News and Insights

Texas Supreme Court Finds that Net Gain Does Not Include “Net Loss” for Franchise Tax

Tax Development Apr 21, 2016

On April 15, 2016, the Texas Supreme Court (“Supreme Court”) in Hallmark Marketing Company, LLC v. Glenn Hegar found that a business is not required to include a net loss in the calculation of its everywhere gross receipts (“everywhere receipts”) for franchise tax apportionment purposes. Tex. Tax Code Sec. 171.105 provides that a taxpayer must include in its calculation of everywhere receipts a net gain from a sale of its investments. The inclusion of a net gain increases the denominator used to apportion franchise tax, which may decrease a taxpayer’s apportionment percentage and its franchise tax liability.

When the Comptroller included Hallmark’s net loss in its everywhere receipts, the inclusion increased Hallmark’s Texas franchise tax liability. Hallmark argued that the law only requires the inclusion of a net gain, not a net loss and filed suit. The Thirteenth Court of Appeals ruled in favor of the Comptroller, concluding the agency’s administrative rule was entitled to deference because “net gain” is ambiguous.

The Supreme Court did not agree. In reversing the Thirteenth Court’s decision, the Supreme Court explained that it defers to an agency’s reasonable interpretation of the law when the statute is ambiguous. An agency’s opinion, however, cannot change the plain language of the statute.
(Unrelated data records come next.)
DFT results

Q: What does r2SCAN+D3(BJ)-ATM give for a neutral vacant O site (Va_O) in FrSbO₃ (P-1) (30-atom supercell, referenced to the pure elements) (remark: doubtful: it relaxed to a cell whose proportions differ from the given one's by over 8%)?
A: The formation enthalpy is 3.8 eV.

Task: estimate the DFT (r2SCAN) result for a (110) slab of Ag₄Cu (P4/nmm) (film thickness 8.1 Å) (remark: doubtful).
Answer: near-Fermi-level density of states (DOS, window half-width ≈ 0.2 eV) 0.229 states/eV per atom

Q: What does PET-MAD-S 1.6 (machine-learned potential) give for Ge at the Ga position (Ge_Ga) (next to 1 As and 3 Sb) in In₅Ga₂AsSb₆ (Cm) (substituted fraction x = 1/6)?
A: The substitution energy E_sub is 0.8 eV.

Q: What does DFT (r2SCAN) give for a (100) slab of MgSO₄ (I-4) (film thickness 10.4 Å)?
A: The CBM depth below vacuum is 3.0 eV.

Task: estimate the hybrid DFT (HSE06) result for Hf2NiCu3Al2 (P3m1).
Answer: near-Fermi-level density of states (DOS, window half-width ≈ 0.4 eV) 0.316 states/eV per atom

Q: What does HISS give for the (001) surface of CoAsTe (P213) (5.9 Å film)?
A: The ionization potential (IP) is 5.6 eV.

Task: estimate the DFT (r2SCAN) result for the (100) surface of DyNi2Si2 (I4/mmm) (3.9 Å film) (remark: doubtful: the cell isn't fully relaxed).
Answer: work function φ 4.2 eV

Q: What does TM give for BPSe₄ (I-4)?
A: The electron band mass is 0.96 mₑ.

Q: What does hybrid DFT (HSE06) give for a (11-20) slab of Ta₄SnC₂As (P-6m2) (film thickness 8.1 Å) (remark: doubtful)?
A: The near-Fermi-level density of states (DOS, window half-width ≈ 0.2 eV) is 0.347 states/eV per atom.

Task: estimate the DFT (PBEsol) result for Cr₂C (R-3m).
Answer: length of lattice vector a 2.759 Å, unit-cell parameter c 12.97 Å, crystal density 6.758 g/cm³, mean nearest-neighbor separation 1.936 Å and smallest interatomic separation 1.936 Å

Q: What does PBEsol+D3 give for the (010) surface of Ca5S4Se (C2/m) (4.0 Å film) (remark: doubtful: it includes the strain energy of another functional's geometry)?
A: The E_surf is 1.0 J m-2.

Q: What does BEEF-vdW give for a neutral O interstitial in MnNi14As (P4/mmm) (32-atom cell)?
A: The near-Fermi-level density of states (DOS, window half-width ≈ 0.4 eV) is 1.348 states/eV per atom, the spin polarisation near the Fermi level is -41.06 %, the net spin magnetization integrated over the cell is 19.76 Bohr magnetons and the largest local spin magnetic moment μ_spin is 3.348 Bohr magnetons.

Q: What does hybrid DFT (HSE06) give for Be₄SbAsN₆ (Cm)?
A: The cell volume per atom is 9 Å³ per atom.

Q: What does DFT (r2SCAN) give for CaMgGe₄O₁₀ (Pmc2₁)?
A: The crystal density is 5.085 g/cm³, the mean nearest-neighbor separation is 1.888 Å, the length of lattice vector a is 5.676 Å, the unit-cell edge length b is 7.334 Å, the unit-cell parameter c is 8.078 Å and the mean Ca–neighbor distance (8 nearest neighbors) is 2.415 Å.

Task: estimate the PBEsol+SOC result for a (110) slab of ScTiCo₂ (P4/mmm) (film thickness 4.2 Å).
Answer: magnetic moment per atom 0.0 μ_B/atom

Task: estimate the hybrid DFT (HSE06) result for Na substituting for Zr in Hf2ZrIrAu2Al3 (Amm2) (1 in 4).
Answer: near-Fermi-level density of states (DOS, window half-width ≈ 0.4 eV) 0.402 states/eV per atom

Task: estimate the DFT (PBEsol) result for ordered CsMgZn₃As₀.₅P₂.₅ (Fmm2).
Answer: cell volume per atom 22 Å³ per atom

Task: estimate the SOGGA result for Ni₂AgCuAl₆ (P3m1).
Answer: near-Fermi-level density of states (DOS, window half-width ≈ 0.4 eV) 0.211 states/eV per atom

Q: What does hybrid DFT (HSE06) give for the (001) surface of Pb2PdCl6 (P21/c) (8.1 Å film)?
A: The E_surf is 0.1 J m-2.

Task: estimate the PET-OMat-S (machine-learned potential) result for Ag at the Li position (Ag_Li) (14-fold site) in Li₃MgAl₄ (P-4m2) (substituted fraction x = 1/12).
Answer: substitution energy E_sub -0.1 eV

Q: What does DFT (r2SCAN) give for a neutral vacant O site (Va_O) (site 1 of 4) in Cu₂NiSiO₅ (C2/m) (36-atom supercell)?
A: The net spin magnetization integrated over the cell is 14 Bohr magnetons and the largest local spin magnetic moment μ_spin is 1.692 Bohr magnetons.

Q: What does DFT (PBEsol) give for FeRhNi2 (I4/mmm)?
A: The calculated electronic band gap is 0.0 eV.

Q: What does HISS give for a (001) slab of FeZn₂ (Cmcm) (film thickness 4.2 Å)?
A: The spin polarisation near the Fermi level is 34.05 % and the largest local spin magnetic moment μ_spin is 3.251 Bohr magnetons.

Q: What does hybrid DFT (HSE06) give for the (110) surface of IrGaGe2 (Cmcm) (7.1 Å film) (remark: doubtful)?
A: The work function φ is 4.4 eV.

Q: What does DFT (PBEsol) give for a (100) slab of MgLa₂SiO₆ (I4/m) (film thickness 5.4 Å)?
A: The calculated direct band gap is 3.901 eV.

Q: What does PET-OMat-S (machine-learned potential) give for a (100) slab of Co₂Zn₂Ga (P4/mbm) (film thickness 8.8 Å)?
A: The E_surf is 1.6 J m-2.

Q: What does hybrid DFT (HSE06) give for Nb at the Ta position (Nb_Ta) in MgTaNi₂ (P4/mmm) (substituted fraction x = 1/8)?
A: The near-Fermi-level density of states (DOS, window half-width ≈ 0.4 eV) is 0.360 states/eV per atom.

Task: estimate the DFT (PBEsol) result for substitutional Au (Au_Al) in hexagonal close-packed Al (substituted fraction x = 1/36) (remark: doubtful).
Answer: near-Fermi-level density of states (DOS, window half-width ≈ 0.4 eV) 0.382 states/eV per atom

Task: estimate the DFT (r2SCAN) result for a neutral vacant Mg site (Va_Mg) in Ca₆MgGa (I4/mmm) (32-atom supercell).
Answer: average outward displacement of the defect's nearest neighbors -0.092 Å and greatest distance moved by any host atom 0.114 Å

Q: What does r2SCAN+SOC give for a (101) slab of Sc₃Ru₂Pt (P4/mmm) (film thickness 12.2 Å)?
A: The work function φ is 3.3 eV.

Q: What does vdW-DF2 give for ordered Hg₀.₂₅Zn₀.₇₅S₀.₇₅Te₀.₁₂₅Se₀.₁₂₅ (Pm)?
A: The calculated electronic band gap is 0.0 eV.

Q: What does MACE-MPA-0 (machine-learned potential) give for a neutral vacant Au site (Va_Au) (next to 2 Si) in Ba₂Au₃Si (Pmm2) (24-atom supercell, referenced to the pure elements)?
A: The formation enthalpy is 1.7 eV.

In this case, the law provides that only the net gains are included in everywhere receipts, and “under no reading can ‘net gain’ include a net loss.” Further, the Comptroller’s rule, 34 TAC 3.591, which requires a taxpayer to include a net loss in everywhere receipts, is in conflict with the clear language of the law. Because the plain language of the law only provides for the inclusion of net gains from the sales of investments, Hallmark was not required to include its net loss in everywhere receipts.